According to the forum thread on GridSearchCV below, what value is given for svm__C in lin_svm_grid_params?

_Page extract_:
########################################
1

What is the meaning of best_score_ of GridSearchCV, when using custom error function?

I'm running a simple experiment with Scikit GridSearchCV.

1) Train simple svm:

from sklearn.svm import LinearSVR
from sklearn.pipeline import Pipeline
from sklearn.preprocessing import StandardScaler
from sklearn.metrics import mean_squared_error

lin_svm_grid_params = dict(svm__C = [0.01])
lin_svm = Pipeline([("scaler", StandardScaler()), ("svm", LinearSVR(dual=False, loss='squared_epsilon_insensitive'))]) 
lin_svm_grid = GridSearchCV(lin_svm, lin_svm_grid_params, cv = 10, scoring='mean_squared_error', n_jobs = -1)
lin_svm_grid.fit(x, y)

2) Print results:

print lin_svm_grid.best_score_
print mean_squared_error(y, lin_svm_grid.best_estimator_.predict(x))
-610.141599985
236.578850489

So here is the main trouble: why the values are different? I guess GridSearchCV score is R^2 score, and can i make GridSearchCV return error function value instead of R^2?
########################################
_Input data_:
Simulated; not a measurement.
{"formula": "LaMoO4F", "space_group": "C2/m", "property": "band gap under pressure", "method": {"name": "r²SCAN, from cells of slightly less and more volume with the shape and atoms relaxed, at 0 K", "program": "dft", "known_error": "In our tests of r²SCAN on nine mostly stiff crystals without moments, the gap's dE/d ln V was on average 1.0 eV from the measured one and its dE/dP 7 meV per GPa, though a soft crystal's error per GPa can be many times that."}, "notes": ["The remaining notes are on the crystal's structure and ground state.", "In a wide-gap oxide of Ti, V, Nb, Ta, Mo or W, the gap in r²SCAN is typically 0 to 15% below the measured edge of absorption, by our tests."], "caution": "Some of these results are doubtful; see the notes after them.", "structure": {"cell": {"a": 9.975, "b": 7.667, "c": 7.151, "beta": 107.74}, "sites": [["La", "4i", 0.2054, 0, 0.1101], ["Mo", "4i", 0.3501, 0, 0.7249], ["O", "4i", 0.2674, 0, 0.4719], ["O", "4i", 0.4671, 0, 0.2251], ["O", "8j", 0.2033, 0.3195, 0.157], ["F", "4i", 0.013, 0, 0.8248]], "relaxed_in": "r²SCAN", "starting_structure": "a calculated one from the Alexandria database"}, "values": {"gap_slope_with_pressure_meV_per_GPa": -3.3, "gap_slope_with_log_volume_eV": 0.21, "least_direct_gap_slope_with_log_volume_eV": null, "hydrostatic_bulk_modulus_GPa": 61.8}, "ground_state": {"method": "r²SCAN", "program": "dft", "energy_above_hull_meV_per_atom": 29, "band_gap_eV": 4.24, "magnetic_order": "none"}, "notes_on_the_results": {"notes": ["With 2% less and more volume (steps of 0.02 in ln V), and the shape and atoms relaxed, the pressure changes by +1.23 and −1.24 GPa, which is a bulk modulus of 61.8 GPa. Each 1% of volume changes a by 0.44%, b by 0.31% and c by 0.34%, and the angles too.", "The r²SCAN gap changes by −5 meV when squeezed and by +4 meV when stretched, so dE/d ln V is 0.21 eV and dE/dP is −3.3 meV per GPa.", "The least direct gap changes by +28 meV when squeezed and by −16 meV when stretched. Those make no single slope. The squeezed side alone gives a dE/d ln V of −1.39 eV and the stretched side −0.79, and neither counts as a result.", "A slope of under 1 eV in the volume is within the method's error, so even its sign is unsure.", "The remaining notes are on the crystal's structure and ground state.", "Another structure of this formula, one built by analogy with a form of SmMoO₄F, in space group P2_1/c, lies 19 meV per atom below the crystal."]}, "run_times": {"this_property": ["r²SCAN relaxation in a fixed cell, 9 runs (14 atoms, 144 k-points): from 15 s (4 steps) to 23 s (6 steps) on 16 vCPUs (AMD EPYC), summing to 2.8 min.", "r²SCAN single point with band energies, 3 runs (14 atoms, 45 k-points): from 7 s (bands at 53 k-points) to 9 s (bands at 58 k-points) on 16 vCPUs (AMD EPYC), summing to 24 s.", "Together these used 51 vCPU-minutes."]}}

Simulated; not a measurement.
{"formula": "Al2TeS2", "space_group": "I4_1md", "property": "effective masses", "method": {"name": "r²SCAN+rVV10 without spin–orbit coupling or phonons, as the bare bands' conductivity masses, averaged over each edge's carriers at 300 K", "program": "The DFT code and BoltzTraP2 26.3.1", "known_error": "In our tests against HSE06 with spin–orbit coupling, r²SCAN's mean masses were 8% off for the electrons of 12 semiconductors and 13% off for the holes of nine, which were mostly too light."}, "notes": ["A carrier's mass is the harmonic mean over directions.", "The distance to the next band is the least at one k-point, among the states within 0.1 eV of the edge.", "Spin–orbit coupling on its heavy atoms can change the masses markedly.", "Coordinates of k are in the reciprocal axes of the conventional cell.", "The remaining notes are on the crystal's structure and ground state.", "The gap in r²SCAN+rVV10 is typically 20 to 30% too narrow, by our tests."], "structure": {"cell": {"a": 7.061, "c": 10.098}, "sites": [["Al", "8b", 0, 0.2178, 0], ["Te", "4a", 0, 0, 0.5903], ["S", "8b", 0, 0.2592, 0.2234]], "relaxed_in": "r²SCAN+rVV10", "starting_structure": "a calculated one, made by putting other elements into a structure from the Materials Project or the Crystallography Open Database and relaxing it with the learned potential PET-OMat"}, "values": {"electron_mass_mₑ": 0.52, "electron_masses_by_direction_mₑ": {"in the ab plane": 0.49, "along c": 0.58}, "electron_density_of_states_mass_mₑ": 0.52, "effective_density_of_conduction_states_at_300_K_per_cm3": 9.4e+18, "conduction_bottom_at": "Γ", "distance_to_the_next_conduction_band_eV": 0.24, "hole_mass_mₑ": 2.4, "hole_masses_by_direction_mₑ": {"in the ab plane": 1.8, "along c": 9.3}, "hole_density_of_states_mass_mₑ": 8.6, "effective_density_of_valence_states_at_300_K_per_cm3": 6.3e+20, "valence_top_at": "near k = (0.36, 0.36, 0)", "distance_to_the_next_valence_band_eV": 0.02}, "ground_state": {"method": "r²SCAN+rVV10", "program": "dft", "energy_above_hull_meV_per_atom": 0, "magnetic_order": "none"}, "run_times": {"this_property": ["r²SCAN+rVV10 single point with band energies, 2 runs (10 atoms, 75 k-points): 8 s (bands at 1 k-point) and 13 s (bands at 27 k-points) on 4 vCPUs (AMD EPYC).", "r²SCAN+rVV10 single point with band energies, 5 runs (10 atoms, 75 k-points): from 11 s (bands at 123 k-points) to 23 s (bands at 320 k-points) on 16 vCPUs (AMD EPYC), summing to 87 s.", "BoltzTraP2, band interpolation and Boltzmann transport (10 atoms, 6 bands, 529 irreducible k-points): 12 s on 4 vCPUs (AMD EPYC).", "Together these used 25 vCPU-minutes."]}}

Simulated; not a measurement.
{"formula": "Rb2KWO3F3", "space_group": "Fmm2", "property": "Bader charges", "method": {"name": "r²SCAN, with Bader's analysis of the density", "program": "our DFT code", "known_error": "In our tests on over 100 crystals, our DFT code's and VASP's mean charges of an element differed by 0.01 e in the median, and by about 0.3 e at most, in perchlorates, where our DFT code's match a calculation with all the electrons."}, "notes": ["Sites are numbered by element in the order of the structure's list, and are given only where an element's atoms differ by 0.05 e or more.", "A Bader charge is not an oxidation state: in a salt it's usually smaller, and in an alloy it also counts how the atoms share the space.", "Our own script averages the atoms' charges, and gives any maximum of the density on a bond between two like atoms of a non-metal or metalloid to those atoms.", "The values leave out spin–orbit coupling.", "The remaining notes are on the crystal's structure and ground state.", "In a wide-gap oxide of Ti, V, Nb, Ta, Mo or W, the gap in r²SCAN is typically 0 to 15% below the measured edge of absorption, by our tests."], "structure": {"cell": {"a": 8.797, "b": 8.961, "c": 9.114}, "sites": [["Rb", "8b", 0.25, 0.25, 0], ["K", "4a", 0, 0, 0.2397], ["W", "4a", 0, 0, 0.7541], ["O", "4a", 0, 0, 0.9478], ["O", "8d", 0.203, 0, 0.7145], ["F", "4a", 0, 0, 0.5155], ["F", "8c", 0, 0.2198, 0.7377]], "relaxed_in": "r²SCAN", "starting_structure": "a calculated one from the Materials Project"}, "values": {"mean_charges_e": {"Rb": 0.9, "K": 0.87, "W": 3.12, "O": -1.15, "F": -0.79}, "charges_of_unlike_sites_e": {"O1": -1.11, "O2": -1.17, "F1": -0.83, "F2": -0.77}, "mean_basin_volumes_Å3": {"Rb": 26.7, "K": 17.9, "W": 8.9, "O": 17.5, "F": 15.6}}, "ground_state": {"method": "r²SCAN", "program": "our DFT code", "energy_above_hull_meV_per_atom": 77, "magnetic_order": "none"}, "run_times": {"this_property": ["Our DFT code, r²SCAN single point with Bader charges (10 atoms, 6×6×6 k-mesh): 24 s on 4 vCPUs (Intel Xeon)."]}}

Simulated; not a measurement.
{"formula": "YGaSe2", "space_group": "R-3m", "property": "spin–orbit splittings at the band edges", "method": {"name": "r²SCAN with spin–orbit coupling", "program": "dft", "known_error": "In our tests on 11 semiconductors with no atom heavier than tellurium, r²SCAN's split-off energies were typically 5% under the measured ones (in Carrier and Wei, arXiv:cond-mat/0403409), while its gaps are usually too narrow, and its spin splittings have had only one test against measurement (Sakano et al., arXiv:1205.3005)."}, "notes": ["The bands, and so the gap, were made self-consistent with spin–orbit coupling, with no atom moved.", "The crystal has an inversion, which with time reversal keeps every level twofold, so no band's spins are split.", "Coordinates of k are in the reciprocal axes of the conventional cell."], "caution": "The crystal's structure or ground state is in some doubt; see the notes after the results.", "values": {"r²SCAN_gap_without_the_coupling_eV": 0.63, "r²SCAN_gap_with_the_coupling_eV": 0.61, "valence_top_at": "zone-boundary point k = (0, 0, 1.5)", "conduction_bottom_at": "zone-boundary point k = (0, 0.5, 1)", "valence_spin_splitting_meV": 0, "valence_spin_splitting_coefficient_α_eV_Å": 0, "conduction_spin_splitting_meV": 0, "conduction_spin_splitting_coefficient_α_eV_Å": 0}, "structure": {"cell": {"a": 4.09, "c": 21.554}, "sites": [["Y", "3a", 0, 0, 0], ["Ga", "3b", 0, 0, 0.5], ["Se", "6c", 0, 0, 0.2579]], "relaxed_in": "r²SCAN+rVV10", "starting_structure": "a calculated one from the Alexandria database"}, "ground_state": {"method": "r²SCAN+rVV10", "program": "dft", "energy_above_hull_meV_per_atom": 130, "magnetic_order": "none"}, "notes_on_the_results": {"notes": ["Without the coupling, neither edge is a threefold level that lies clear of the other bands, so no split-off energy is given.", "The remaining notes are on the crystal's structure and ground state.", "At its size, the gap in r²SCAN+rVV10 is typically 20 to 40% too narrow, by our tests, and can be under half the real one."]}, "run_times": {"this_property": ["r²SCAN single point, 2 runs (4 atoms): 4 s (108 k-points) and 7 s (392 k-points) on 4 vCPUs (AMD EPYC).", "r²SCAN single point with band energies, 3 runs (4 atoms, 256 k-points): from 5 s (bands at 12 k-points) to 8 s (bands at 150 k-points) on 4 vCPUs (AMD EPYC), summing to 20 s.", "r²SCAN+SOC single point with band energies (4 atoms, 196 k-points, with a search for the band edges over many further k-points): 5 s on 16 vCPUs (AMD EPYC).", "Together these used 3.4 vCPU-minutes."]}}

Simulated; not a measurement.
{"formula": "Hg3CdTe4", "space_group": "P-43m", "property": "plasma frequency and Fermi velocity", "method": {"name": "r²SCAN+rVV10", "program": "The DFT code and BoltzTraP2 26.3.1", "known_error": "In our tests on 28 metals, its plasma frequencies missed the measured ones by 13% in the median and were mostly too high, most of all in the magnets Fe and FeSn, at 1.7 and 2.6 times the measured."}, "caution": "Some of these results are doubtful; see the notes after them.", "values": {"plasma_frequency_eV": null, "rms_fermi_velocity_1e5_m_per_s": null, "resistivity_times_mean_free_path_1e-16_ohm_m2": null}, "structure": {"cell": {"a": 6.525}, "sites": [["Hg", "3c", 0, 0.5, 0.5], ["Cd", "1a", 0, 0, 0], ["Te", "4e", 0.2496, 0.2496, 0.2496]], "relaxed_in": "r²SCAN+rVV10", "starting_structure": "a calculated one from the Materials Project"}, "ground_state": {"method": "r²SCAN+rVV10", "program": "dft", "energy_above_hull_meV_per_atom": 4, "magnetic_order": "none"}, "notes_on_the_results": {"notes": ["BoltzTraP2 interpolated the bands from 85 irreducible k-points. The sums over the Fermi surface are at 300 K, without spin–orbit coupling. The plasma frequency is Drude's, unscreened. All electrons are taken to have one mean free path λ, which isn't calculated. Correlations that make electrons heavier are left out. The figures below failed a check, so they are only a guide, and aren't given as values.", "The plasma frequency is 0.19 eV in all directions. The root-mean-square velocity is 5.07 × 10⁵ m/s.", "The resistivity times λ is 9700 × 10⁻¹⁶ Ω m² in all directions. A product of over 999 isn't given as a value, since it is only rough, and the k-mesh's noise can make it far too low.", "With under 0.02 states per eV and atom at the Fermi level the sums are unsure, since the k-meshes may miss or misjudge such small pockets of carriers. The valence and conduction bands overlap by next to nothing, if at all, so the number of carriers depends strongly on the temperature.", "A plasma frequency under 0.2 eV may be mostly the k-mesh's noise.", "The remaining notes are on the crystal's structure and ground state.", "The ground state's bands, in r²SCAN+rVV10, touch or overlap only slightly, and that functional can close a real gap."]}, "run_times": {"this_property": ["r²SCAN+rVV10 single point with band energies, 2 runs (8 atoms, 256 k-points): 20 s (bands at 19 k-points) and 26 s (bands at 40 k-points) on 4 vCPUs (AMD EPYC).", "r²SCAN+rVV10 single point with band energies, 3 runs (8 atoms, 256 k-points): from 13 s (bands at 85 k-points) to 22 s (bands at 320 k-points) on 16 vCPUs (AMD EPYC), summing to 55 s.", "BoltzTraP2, band interpolation and Boltzmann transport, 3 runs (8 atoms, 4 bands): from 2 s (40 irreducible k-points) to 3 s (19 irreducible k-points) on 4 vCPUs (Intel Xeon), summing to 7 s.", "Together these used 18 vCPU-minutes."]}}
########################################
_Response box_: 0.01, given as the single item in a list: [0.01]